Figure 2. Two-tailed test for the null hypothesis `Sample mean = Population mean'.

For a one-sided test, the significance level exists on one side, so if the significance level is 0.05, as shown in Figure 3, the standard score of the threshold is Z_0.05 or Z_1-0.05. In this example, the null hypothesis (H0) is μ > $\bar{X}$, so Z_1-0.05 is the threshold.

In a one-sided test, the critical value can be calculated using the stats.normal.ppf() method.

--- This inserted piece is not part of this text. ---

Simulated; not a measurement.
{"formula": "RbMnSbCl6", "space_group": "P312", "property": "effective masses", "method": {"name": "r²SCAN+U+rVV10 without spin–orbit coupling or phonons, as the bare bands' conductivity masses, averaged over each edge's carriers at 300 K", "program": "The DFT code and BoltzTraP2 26.3.1"}, "notes": ["A carrier's mass is the harmonic mean over directions.", "The distance to the next band is the least at one k-point, among the states within 0.1 eV of the edge.", "The masses are averaged over magnetic domains.", "Spin–orbit coupling on its heavy atoms can change the masses markedly.", "The moments are held in their order, which a real crystal may have lost at 300 K. Another order, even of nearly the same energy, can halve or double a heavy mass.", "These masses can depend strongly on the U, and with the same U two codes differed by a quarter in one of our tests. Real carriers in such a crystal may hop as small polarons, which are left out.", "The remaining notes are on the crystal's structure and ground state.", "In our tests on five chlorides and bromides, the gap in r²SCAN with a U was up to 1.5 eV too narrow.", "With spin–orbit coupling a gap in r²SCAN+U+rVV10 is usually too narrow, so it needn't be nearer the real one than the gap without.", "r²SCAN+U+rVV10 can choose the wrong magnetic order, or give one to a crystal that really has none."], "caution": "Some of these results are doubtful; see the notes after them.", "structure": {"cell": {"a": 6.77, "c": 7.025}, "sites": [["Rb", "1a", 0, 0, 0], ["Mn", "1d", "1/3", "2/3", 0.5], ["Sb", "1f", "2/3", "1/3", 0.5], ["Cl", "6l", 0.0132, 0.3792, 0.7118]], "relaxed_in": "r²SCAN+U+rVV10 (U = 1.7 eV on Mn)", "starting_structure": "a calculated one from the Alexandria database"}, "values": {"electron_mass_mₑ": 2.0, "electron_masses_by_direction_mₑ": {"in the ab plane": 2.0, "along c": 2.0}, "electron_density_of_states_mass_mₑ": 3.2, "effective_density_of_conduction_states_at_300_K_per_cm3": 1.4e+20, "distance_to_the_next_conduction_band_of_its_spin_eV": 0.02, "hole_mass_mₑ": 31, "hole_masses_by_direction_mₑ": {"in the ab plane": 32, "along c": 29}, "hole_density_of_states_mass_mₑ": 19, "effective_density_of_valence_states_at_300_K_per_cm3": 2e+21, "distance_to_the_next_valence_band_of_its_spin_eV": 0.0}, "ground_state": {"method": "r²SCAN+U+rVV10", "program": "dft", "energy_above_hull_meV_per_atom": 43, "magnetic_order": "antiferromagnetic", "kind_of_order_is_decided_in_this_method": false}, "notes_on_the_results": {"notes": ["The magnetic cell is twice as large as the crystal's primitive cell. That folds the bands, so the next band can be the same one, brought from another wavevector.", "The remaining notes are on the crystal's structure and ground state.", "The magnetic order is undecided, since the lowest states are too close to rank with confidence.", "The gap depends on the order: in r²SCAN+U+rVV10 and on the same k-points, another state, with a net moment of 5.0 μB per formula unit, has a gap that is 0.06 eV narrower."], "on_the_method": {"known_error": "We have no test on magnets or on bands as narrow as its holes', whose masses depend strongly on the functional and the U, and whose real carriers often hop as small polarons."}}, "run_times": {"this_property": ["r²SCAN+U+rVV10 single point with band energies, 6 runs (18 atoms, 96 k-points, spin-polarised): from 47 s (bands at 1 k-point) to 5.4 min (bands at 261 k-points) on 16 vCPUs, summing to 17 min.", "BoltzTraP2, band interpolation and Boltzmann transport (18 atoms, 20 bands, 483 irreducible k-points): 13 s on 4 vCPUs (AMD EPYC).", "Together these used 4.5 vCPU-hours."]}}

CP=stats.norm.ppf(1-0.05, mu, std)
print(f'Critical Point: {round(CP, 4)}')

Critical Point: 3.2767

As shown in Figure 3, the sample mean 0.1319 is included in the confidence interval x ≤ 4.17. Therefore, the null hypothesis cannot be rejected. Also, the significance probability (p-value) for the sample mean is as follows.

pval=stats.norm.sf(BarX, mu, std)
print(f'p value: {round(pval, 4)}')

0.5162

plt.figure(figsize=(6,3))
x=np.linspace(-10, 10.01, 1000)
y=[stats.norm.pdf(i, mu, std) for i in x]
plt.plot(x, y, label=f"Norm({round(mu, 2)}, {round(std, 2)})")
plt.fill_between(x, 0, y, where=(x <=CP), facecolor="skyblue", label=r"1-$\alpha$")
plt.fill_between(x, 0, y, where=(x >=CP), facecolor="red", alpha=0.3, label=r"$\alpha$")
plt.legend(loc="best")
plt.xlabel("x", size="13", weight='bold')
plt.ylabel("pdf", size="13", weight='bold')
plt.ylim(0, 0.22)
plt.xticks([])
plt.text(-0.5,  0.050, 0.95, size="13", weight='bold')
plt.text(4.1,  0.025, 0.05, size="13", weight='bold', color="red")
plt.text(CP-1,  -0.015, round(CP, 2), size="12", weight="bold", color="blue")
plt.show()

Figure 3. One-sided test for the null hypothesis "sample mean > population mean".

As shown in the above result, the p value is large compared to the significance level. Therefore, it is the same as the conclusion based on the confidence interval.